Thursday, January 30, 2014

My ideas on a boyfriends addiction

     I want to address the problem that is porn. Now I have read up on it a bit and have seen many different points of view. I want to give my own two cents. So many people use the phrase, "He is a guy and guy's watch porn." They give facts like guys are more stimulates by pictures as girls are more stimulated with imagination and emotion. The facts say that guys crave sex more than girls and that they need it. Well, I beg to differ. Porn, to me, is wrong when you are in a serious relationship.
    Look I don't care if guys are guys. I don;t care if they crave sex more. I don't care if they are stimulated by images. The truth is, is that they are looking at another woman and pleasuring themselves to it. Guys are guys. Well girls are girls. I mean you don't think I don't have sexual urges? I don't go online and watch some guys dick and look at his body and hear his voice and think oh my gosh i am going to cum. No. My boyfriend E loves the latinas. He loves their big boobs, their "nice" ass, the sounds they make, how they talk dirty, how they give blowjobs and blah blah blah. He loves abella anderson and likes to look at Kate Upton. Well I don't look like that. I don't give two shits if he could never get a girl like that so he is just living through a fantasy. He has me and that's all that should matter. This addiction is killing me. I cannot get the though of him looking up girls and masturbating to them out of my head. It is driving me crazy.

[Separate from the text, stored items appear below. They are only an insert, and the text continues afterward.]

Relaxed surfaces of FeIr2Mg2 (P4/nmm)

Miller indices refer to the conventional cell with roughly a = 3.0 Å, c = 16.0 Å. A slab's termination, or an adsorbate's site, needn't be the most stable one. Unless it was free, the lattice is the bulk crystal's, which may come from another functional.

A (001) slab (4 Fe, 8 Ir and 8 Mg atoms), relaxed in r2SCAN:
20
Lattice="3.0644 0 0 0 3.0644 0 0 0 43.7918" pbc="T T F"
Mg 2.298 2.298 7.169
Ir 0.766 0.766 8.616
Mg 2.298 2.298 10.191
Ir 0.766 0.766 11.857
Fe 2.298 2.298 13.224
Fe 0.766 0.766 14.68
Ir 2.298 2.298 16.046
Mg 0.766 0.766 17.723
Ir 2.298 2.298 19.296
Mg 0.766 0.766 20.775
Mg 2.298 2.298 23.016
Ir 0.766 0.766 24.495
Mg 2.298 2.298 26.069
Ir 0.766 0.766 27.745
Fe 2.298 2.298 29.112
Fe 0.766 0.766 30.567
Ir 2.298 2.298 31.934
Mg 0.766 0.766 33.6
Ir 2.298 2.298 35.177
Mg 0.766 0.766 36.623

A (001) slab (4 Fe, 8 Ir and 8 Mg atoms), relaxed in RPBE:
20
Lattice="3.091 0 0 0 3.091 0 0 0 44.6609" pbc="T T F"
Mg 2.318 2.318 7.196
Ir 0.773 0.773 8.683
Mg 2.318 2.318 10.316
Ir 0.773 0.773 12.037
Fe 2.318 2.318 13.43
Fe 0.773 0.773 14.876
Ir 2.318 2.318 16.266
Mg 0.773 0.773 17.999
Ir 2.318 2.318 19.63
Mg 0.773 0.773 21.157
Mg 2.318 2.318 23.504
Ir 0.773 0.773 25.031
Mg 2.318 2.318 26.662
Ir 0.773 0.773 28.395
Fe 2.318 2.318 29.785
Fe 0.773 0.773 31.231
Ir 2.318 2.318 32.623
Mg 0.773 0.773 34.345
Ir 2.318 2.318 35.979
Mg 0.773 0.773 37.465

A (001) slab with H added as an adsorbate (16 Fe, 1 H, 32 Ir and 32 Mg atoms, net moment 0.6 μB), relaxed in RPBE with the first 68 atoms held:
81
Lattice="6.182 0 0 0 6.182 0 0 0 44.6609" pbc="T T F"
Mg 2.318 2.318 5.946
Mg 5.409 2.318 5.946
Mg 2.318 5.409 5.946
Mg 5.409 5.409 5.946
Ir 0.773 0.773 7.433
Ir 3.864 0.773 7.433
Ir 0.773 3.864 7.433
Ir 3.864 3.864 7.433
Mg 2.318 2.318 9.066
Mg 5.409 2.318 9.066
Mg 2.318 5.409 9.066
Mg 5.409 5.409 9.066
Ir 0.773 0.773 10.787
Ir 3.864 0.773 10.787
Ir 0.773 3.864 10.787
Ir 3.864 3.864 10.787
Fe 2.318 2.318 12.18
Fe 5.409 2.318 12.18
Fe 2.318 5.409 12.18
Fe 5.409 5.409 12.18
Fe 0.773 0.773 13.626
Fe 3.864 0.773 13.626
Fe 0.773 3.864 13.626
Fe 3.864 3.864 13.626
Ir 2.318 2.318 15.016
Ir 5.409 2.318 15.016
Ir 2.318 5.409 15.016
Ir 5.409 5.409 15.016
Mg 0.773 0.773 16.749
Mg 3.864 0.773 16.749
Mg 0.773 3.864 16.749
Mg 3.864 3.864 16.749
Ir 2.318 2.318 18.38
Ir 5.409 2.318 18.38
Ir 2.318 5.409 18.38
Ir 5.409 5.409 18.38
Mg 0.773 0.773 19.907
Mg 3.864 0.773 19.907
Mg 0.773 3.864 19.907
Mg 3.864 3.864 19.907
Mg 2.318 2.318 22.254
Mg 5.409 2.318 22.254
Mg 2.318 5.409 22.254
Mg 5.409 5.409 22.254
Ir 0.773 0.773 23.781
Ir 3.864 0.773 23.781
Ir 0.773 3.864 23.781
Ir 3.864 3.864 23.781
Mg 2.318 2.318 25.412
Mg 5.409 2.318 25.412
Mg 2.318 5.409 25.412
Mg 5.409 5.409 25.412
Ir 0.773 0.773 27.145
Ir 3.864 0.773 27.145
Ir 0.773 3.864 27.145
Ir 3.864 3.864 27.145
Fe 2.318 2.318 28.535
Fe 5.409 2.318 28.535
Fe 2.318 5.409 28.535
Fe 5.409 5.409 28.535
Fe 0.773 0.773 29.981
Fe 3.864 0.773 29.981
Fe 0.773 3.864 29.981
Fe 3.864 3.864 29.981
Ir 2.318 2.318 31.373
Ir 5.409 2.318 31.373
Ir 2.318 5.409 31.373
Ir 5.409 5.409 31.373
Mg 0.78 0.78 33.083
Mg 3.856 0.78 33.083
Mg 0.78 3.856 33.083
Mg 3.856 3.856 33.083
Ir 5.409 2.318 34.707
Ir 2.318 5.409 34.707
Ir 5.409 5.409 34.657
Ir 2.318 2.318 34.762
Mg 0.732 0.732 36.169
Mg 3.904 0.732 36.169
Mg 0.732 3.904 36.169
Mg 3.904 3.904 36.169
H 2.318 2.318 36.436
Relaxed structures: Pt3NiTe4

A uniaxial stress strained Pt3NiTe4 along [11-20]. Positive strain is tensile. The atoms and the rest of the lattice relaxed, so that the only stress is the imposed one.

Pt3NiTe4 (R3m), -3.6% uniaxial strain along [11-20], relaxed in rev-vdW-DF2 (VASP):
{"group": "Cm", "cell": {"a": 6.959, "b": 3.803, "c": 13.68, "beta": 101.49}, "sites": [["Ni", "2a", 0.183, 0.5, 0.055], ["Pt", "2a", 0.1855, 0, 0.5549], ["Pt", "2a", 0.3149, 0.5, 0.4417], ["Pt", "2a", 0.3206, 0, 0.959], ["Te", "2a", 0.0385, 0, 0.1346], ["Te", "2a", 0.0489, 0.5, 0.6526], ["Te", "2a", 0.4519, 0, 0.3445], ["Te", "2a", 0.4567, 0.5, 0.8578]]}

Pt3NiTe4 (R3m), -3.6% uniaxial strain along [11-20], other dimensions held, relaxed in rev-vdW-DF2 (VASP):
{"group": "Cm", "cell": {"a": 6.832, "b": 3.803, "c": 13.46, "beta": 99.74}, "sites": [["Ni", "2a", 0.1811, 0.5, 0.0558], ["Pt", "2a", 0.185, 0, 0.5557], ["Pt", "2a", 0.3176, 0.5, 0.4407], ["Pt", "2a", 0.3196, 0, 0.9586], ["Te", "2a", 0.0363, 0, 0.1368], ["Te", "2a", 0.0467, 0.5, 0.6555], ["Te", "2a", 0.4563, 0, 0.3414], ["Te", "2a", 0.4574, 0.5, 0.8555]]}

       Some girls may be okay with it, but that's your prerogative. If you like your guy thinking about some other girl then go ahead. But for all those girls who think that there is something wrong and indecent about a guy watching porn then im with you. I cannot get this out of my head and if I am being tortured by this stupid thing that's "harmless" then I must be delusional. I have tried everything, but it won't give. Porn is wrong and I hope one day he is sees that.

My boyfriends addiction

     I am a girlfriend, and well you can deduce the fact that I have a boyfriend. The problem here is porn. I don't mean to blatantly put it out there but the truth of the matter is that i just need to vent. My boyfriend watches porn and searches up naked beautiful celebrities. You must hear the full story.

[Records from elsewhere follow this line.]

Relaxed surfaces of VTi3N4 (Pm-3m)

Miller indices refer to the conventional cell with roughly a = 4.2 Å. A slab's termination, or an adsorbate's site, needn't be the most stable one. Unless it was free, the lattice is the bulk crystal's, which may come from another functional.

A (100) slab (24 N, 18 Ti and 6 V atoms), relaxed in r2SCAN with the first 16 atoms held:
48
Lattice="5.9674 0 0 0 5.9674 0 0 0 25.2489" pbc="T T F"
V 0 0 11.57
Ti 2.984 0 11.57
N 1.492 1.492 11.57
N 4.476 1.492 11.57
Ti 0 2.984 11.57
V 2.984 2.984 11.57
N 1.492 4.476 11.57
N 4.476 4.476 11.57
N 0 0 13.679
N 2.984 0 13.679
Ti 1.492 1.492 13.679
Ti 4.476 1.492 13.679
N 0 2.984 13.679
N 2.984 2.984 13.679
Ti 1.492 4.476 13.679
Ti 4.476 4.476 13.679
N 1.492 1.492 7.314
N 4.476 1.492 7.314
N 1.492 4.476 7.314
N 4.476 4.476 7.314
Ti 2.984 0 7.45
Ti 0 2.984 7.45
V 0 0 7.453
V 2.984 2.984 7.453
N 2.984 0 9.437
N 0 2.984 9.437
N 0 0 9.47
Ti 1.492 1.492 9.454
Ti 4.476 1.492 9.454
N 2.984 2.984 9.47
Ti 1.492 4.476 9.454
Ti 4.476 4.476 9.454
V 0 0 15.784
Ti 2.984 0 15.781
N 1.492 1.492 15.799
N 4.476 1.492 15.799
Ti 0 2.984 15.781
V 2.984 2.984 15.784
N 1.492 4.476 15.799
N 4.476 4.476 15.799
Ti 1.492 1.492 17.776
Ti 4.476 1.492 17.776
Ti 1.492 4.476 17.776
Ti 4.476 4.476 17.776
N 0 0 17.949
N 2.984 2.984 17.949
N 2.984 0 17.961
N 0 2.984 17.961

    I have been with my boyfriend, lets just call him E. I have been with E for nearly a year now and for most of our relationship I believed him to be a selfless guy who was solely and utterly into me. He showered me in compliments and I, being an avid reader and supporter of Jane Austen, believed him. I ignorantly believed his praises and for some reason saw a different me when I looked in the mirror. Pathetic, I know, but the sad and painful truth none the less. He used to be in a three year relationship with L, and she was a dancer. Enough said. Societies kind of beautiful, and I am far from that. So needless to say, I am not the most confident girl out there. I see my flaws, my weaknesses, and the insecurities creep up when I least expect them. Already having to compete with E's before mentioned L, I was in hot waters. It didn't get better.

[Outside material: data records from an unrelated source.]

Relaxed crystal structures

NiRh3Pt (Cm), relaxed in PBE:
{"group": "Cm", "cell": {"a": 8.507, "b": 3.809, "c": 6.011, "beta": 134.91}, "sites": [["Pt", "2a", 0, 0, 0], ["Ni", "2a", 0.3981, 0, 0.1961], ["Rh", "2a", 0.7978, 0, 0.3919], ["Rh", "2a", 0.1953, 0, 0.5962], ["Rh", "2a", 0.5959, 0, 0.7889]]}
Relaxed surfaces of SeTe2 (C2)

Miller indices refer to the conventional cell with roughly a = 7.7 Å, b = 4.5 Å, c = 5.6 Å, beta = 90.5°. A slab's termination, or an adsorbate's site, needn't be the most stable one. Unless it was free, the lattice is the bulk crystal's, which may come from another functional.

A (110) slab (4 Se and 8 Te atoms), relaxed in r2SCAN with the first 6 atoms held:
12
Lattice="4.496 0 0 -0.1131 5.5985 0 0 0 28.0739" pbc="T T F"
Se 2.554 5.562 11.102
Te 0.907 3.721 11.977
Te 2.645 1.77 12.999
Se 0.163 5.513 15.075
Te 3.013 3.672 15.949
Te 0.255 1.722 16.972
Se 0.303 0.018 7.109
Te 3.108 3.755 7.999
Te 0.361 1.802 8.97
Se 2.442 5.446 19.041
Te 0.806 3.611 19.985
Te 2.508 1.635 20.91

A (310) slab (7 Se and 14 Te atoms), relaxed in r2SCAN with the first 9 atoms held:
21
Lattice="5.5997 0 0 0.0908 7.9499 0 0 0 29.4708" pbc="T T F"
Te 3.792 4.998 11.622
Se 5.6 3.103 11.706
Te 1.807 4.038 13.356
Te 3.702 1.105 13.868
Se 5.6 7.16 13.952
Te 1.717 0.144 15.603
Te 3.702 5.161 16.114
Se 5.509 3.266 16.198
Te 1.717 4.201 17.849
Te 3.895 4.665 7.145
Se 0.125 2.904 7.188
Te 1.925 3.797 8.876
Te 3.792 0.823 9.3
Se 0.107 6.911 9.369
Te 1.894 7.857 11.01
Te 3.606 1.348 18.377
Se 5.519 7.379 18.489
Te 1.638 0.335 20.065
Te 3.613 5.309 20.647
Se 5.407 3.396 20.756
Te 1.625 4.344 22.29

A (010) slab (7 Se and 14 Te atoms), relaxed in r2SCAN with the first 9 atoms held:
21
Lattice="5.5997 0 0 0.1816 7.7024 0 0 0 29.7869" pbc="T T F"
Se 0 0 11.767
Te 3.792 0.991 13.384
Te 1.989 6.711 13.384
Se 0.091 3.851 14.085
Te 1.898 2.86 15.702
Te 3.883 4.842 15.702
Se 0 0 16.403
Te 3.792 0.991 18.02
Te 1.989 6.711 18.02
Se 0 0 7.353
Te 3.79 0.976 8.896
Te 1.991 6.727 8.896
Se 0.091 3.851 9.608
Te 1.881 2.873 11.205
Te 3.9 4.83 11.205
Se 0.091 3.851 18.553
Te 1.868 2.908 20.228
Te 3.913 4.795 20.228
Se 0 0 20.748
Te 3.806 0.916 22.419
Te 1.975 6.787 22.419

       Sometime in October I found out my E watches the big letter P and I was semi okay with it. I mean it was Porn and we were happy, but as the relationship progressed my issues with my body surfaced and I could not take Porn anymore. I asked him to stop and told him what it did to me and how I felt and how I would never ever look like the sexy Latinas he gets off on. So a month past and the incident occurred again and I threatened to leave him. I do not like to be lied to and he lied as if his life depended on it. Once the storm cooled I was able to look past the porn and told him that if it ever happened again I would leave him for sure. History repeated and I just let it go. I know I know I am a hard girlfriend to get by. I really stick to my guns. I mean I am in love, sue me.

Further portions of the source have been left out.